Making paper requires evenly distributing wood pulp across a large area. Too much in one place creates bumps in the paper but too little creates holes.

Fourdrinier realized that combining shredded wood pulp in a massive amount of water, then driving the water out via presses, creates consistent paper. The first step is a mix of, at most, 5 percent pulp to 95% water. Future steps eliminate water via presses between rollers and dehydration from heated rollers.

The machine enables economies of scale based on size and creating rolls of paper, rather than sheets. It also utilizes felt rollers to drain the remaining water towards the end of the process, creating a uniformly consistent sheet. Each set of rollers is slightly thinner than the prior set, squeezing the paper pulp together while draining the remaining water.

The final product is an enormous roll of paper that can be cut into smaller rolls for use on a web press or into individual sheets.

Linotype Machine

The Linotype machine vastly reduced the cost and time needed to prepare printing plates, making newspapers and books faster and less expensive to print.

Described as “the next Gutenberg,” Germany immigrant Ottmar Mergenthaler made typesetting vastly simpler. Whereas before his innovation typesetters would have to look for individual letters, arranging them together, his innovation did this automatically, line-by-line. The Linotype (Line-O-Type) enabled faster and cheaper production of printed material.

Individual letters sit next to one another in pre-Linotype equipment. Typesetting is the term for this process. Returning individual letters to their separate bins was a dull and laborious task. Eight pages were the maximum length of a newspaper before Linotype.

Instead of movable type, the Linotype machine used dies to cast an entire single line of text using molten metal that quickly cooled, called slugs. Finished slugs, stacked into a frame, act as a printing plate. Melted slugs enable reuse after printing.

Whereas Guttenberg worked in a coin mint, Mergenthaler worked as a watchmaker. Both had experience creating small precision parts using molten metals. Mergenthaler worked extensively with the New York Times while inventing the machine.

“I am convinced, gentlemen, that unless some method of printing can be devised which requires no type at all, the method embodied in our invention will be the one used in the future; not alone because it is cheaper, but mainly because it is destined to secure superior quality.”

Ottmar “Ott” Mergenthaler

Rotary Printing Press (Web Offset)

Rotary web printing presses revolutionized newspaper publishing. The technology enabled larger, faster newspaper printing at a far lower cost. However, digital distribution of news via the world wide web has dramatically decreased demand for paper newspapers.

Hoe’s web press printed in a continuous sheet, a roll, then machines cut the paper into sheets. When connected to a steam engine (later electric engines), web presses vastly accelerated print speeds, reigning in the modern news era. Print quality wasn’t as nice as sheet-fed presses but was good enough for newspapers.

Later, Hoe refined his press to print on both sides at once (called “perfecting”), increasing speed further.

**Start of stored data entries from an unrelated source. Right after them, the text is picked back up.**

[r²SCAN+U and HSE06] Sr2CrSbO6 in C2/m: strongest infrared line wavenumber = 632 1/cm, intensity of the strongest IR band = 1375 km/mol, total integrated IR intensity = 8761 km/mol, max. polar LO freq. = 783 1/cm
[r2SCAN] K6CdO4 in P6_3mc: strongest infrared line wavenumber = 233 1/cm, intensity of the strongest IR band = 890 km/mol, total integrated IR intensity = 3715 km/mol, max. polar LO freq. = 451 1/cm
[r²SCAN+rVV10 and r²SCAN] C11H10Cl2N4OZn in Fdd2: strongest infrared line wavenumber = 3398 1/cm, intensity of the strongest IR band = 1819 km/mol, total integrated IR intensity = 7728 km/mol, max. polar LO freq. = 3412 1/cm
[r²SCAN and HSE06] SrVHO2 in P4/mmm: strongest infrared line wavenumber = 1426 1/cm, intensity of the strongest IR band = 4086 km/mol, total integrated IR intensity = 8915 km/mol, max. polar LO freq. = 1676 1/cm
[r2SCAN] Zn2Ga2O5 in R3m: strongest infrared line wavenumber = 266 1/cm, intensity of the strongest IR band = 1601 km/mol, total integrated IR intensity = 5238 km/mol, max. polar LO freq. = 736 1/cm
[r2SCAN] hexagonal sodium phosphide in P6_3/mmc: strongest infrared line wavenumber = 147 1/cm, intensity of the strongest IR band = 369 km/mol, total integrated IR intensity = 1033 km/mol, max. polar LO freq. = 275 1/cm
[r2SCAN] Zn4SeS3 in P-43m: strongest infrared line wavenumber = 278 1/cm, intensity of the strongest IR band = 1471 km/mol, total integrated IR intensity = 2017 km/mol, max. polar LO freq. = 331 1/cm
[r²SCAN+U] Mg2NiO4 in Imma: strongest infrared line wavenumber = 471 1/cm, intensity of the strongest IR band = 1028 km/mol, total integrated IR intensity = 3862 km/mol, max. polar LO freq. = 758 1/cm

Computed values

rhombohedral CdHg₂Cu₂Te₅ in R3m; r2SCAN+SOC; density of states within about 0.2 eV of the Fermi energy: 0.484 states/eV per atom
Cu2GeS2Se in Imm2; LDA; density of states within about 0.2 eV of the Fermi energy: 0.053 states/eV per atom
orthorhombic La₂Co₄Ge₃As in Amm2, at the lattice parameters of La₂Co₄Sb₃As; HSE06 (remark: doubtful: it relaxed to a cell whose proportions differ from the given one's by over 8%); density of states within about 0.2 eV of the Fermi energy: 0.235 states/eV per atom; DOS spin polarization near EF: 2.27 %; highest spin moment of any atom: 1.970 Bohr magnetons
orthorhombic W₂Mo₄RuIr in Pmmm; HSE06; density of states within about 0.2 eV of the Fermi energy: 0.814 states/eV per atom
tetragonal Cr₂Mn₃Al in P4/mmm, under an applied pressure of 10 GPa; rSCAN; density of states within about 0.2 eV of the Fermi energy: 0.508 states/eV per atom
cubic MoSi in P2₁3; MGGAC; density of states within about 0.2 eV of the Fermi energy: 0.615 states/eV per atom
RhPdZnAl in P4mm, at 12 GPa; N12; density of states within about 0.2 eV of the Fermi energy: 0.312 states/eV per atom; mean carrier speed at the Fermi energy: 5.915 10⁵ m/s
Hf4PdGa in I422; HSE06; density of states within about 0.2 eV of the Fermi energy: 0.673 states/eV per atom
beta1-Cu₃Al in Fm-3m, biaxial ε∥ = -1%, (111) plane; HSE06; density of states within about 0.2 eV of the Fermi energy: 0.220 states/eV per atom; mean carrier speed at the Fermi energy: 14.32 10⁵ m/s; energy relative to the unstrained structure: 1.948 meV/atom; average in-plane normal stress (+ tensile, − compressive): -2.826 GPa
Y3SbTe2 in Immm; HSEsol; density of states within about 0.2 eV of the Fermi energy: 0.388 states/eV per atom
Ti6PtGa in Pm-3; MS-B86bl; density of states within about 0.2 eV of the Fermi energy: 1.213 states/eV per atom
orthorhombic HfGa₅ in Cmmm, at the lattice parameters of HfAl₅; PBEsol; density of states within about 0.2 eV of the Fermi energy: 0.458 states/eV per atom
trigonal BaIrSiO₆ in P312, -2% uniaxial deformation along [11-20]; optB86b-vdW; density of states within about 0.2 eV of the Fermi energy: 0.649 states/eV per atom; DOS spin polarization near EF: 28.26 %; highest spin moment of any atom: 0.767 Bohr magnetons
tetragonal Cu₄As in I4/m, +2.4% uniaxial deformation along [110]; PBEsol; density of states within about 0.2 eV of the Fermi energy: 0.303 states/eV per atom; energy relative to the unstrained structure: 2.122 meV/atom; uniaxial stress (tension positive): 2.179 GPa
L12 Pt3In in Pm-3m; r2SCAN+D3(BJ); density of states within about 0.2 eV of the Fermi energy: 0.703 states/eV per atom; mean carrier speed at the Fermi energy: 4.267 10⁵ m/s
trigonal Pd₂In₃ in P-3m1, +2.4% strain along [0001], no Poisson relaxation; r2SCAN+SOC; density of states within about 0.2 eV of the Fermi energy: 0.279 states/eV per atom; uniaxial stress (tension positive): 4.020 GPa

By speeding printing times and lowering costs, Hoe’s web press allowed newspapers to continuously print different versions as the news would change throughout the day. Many newspapers had morning and evening editions, while larger papers had editions throughout the day.

Facsimile (FAX) Machine

Alexander Bain created a telegraph that transmitted light and dark dots that were reproduced on the other side, the fax machine, long before the telephone.

Early faxes were popular with newspapers due to their ability to quickly transmit crude images. Countless modifications and improvements followed over the years.

Despite the obvious differences in the innovation, Morse shut Bain down as a patent infringer.

Note that it’s difficult to believe the FAX machine is this old but the historical record is clear. For whatever reason, it took well over 100 years to create FAX machines for use outside newspapers and other specialized uses of photo transmission.

In 1964, Xerox invented and patented the modern FAX machine; after some early adjustments, the standard remained unchanged until today. However, inexpensive scanners, digital file scans (ex: PDF), and internet transmission disrupted the FAX machine.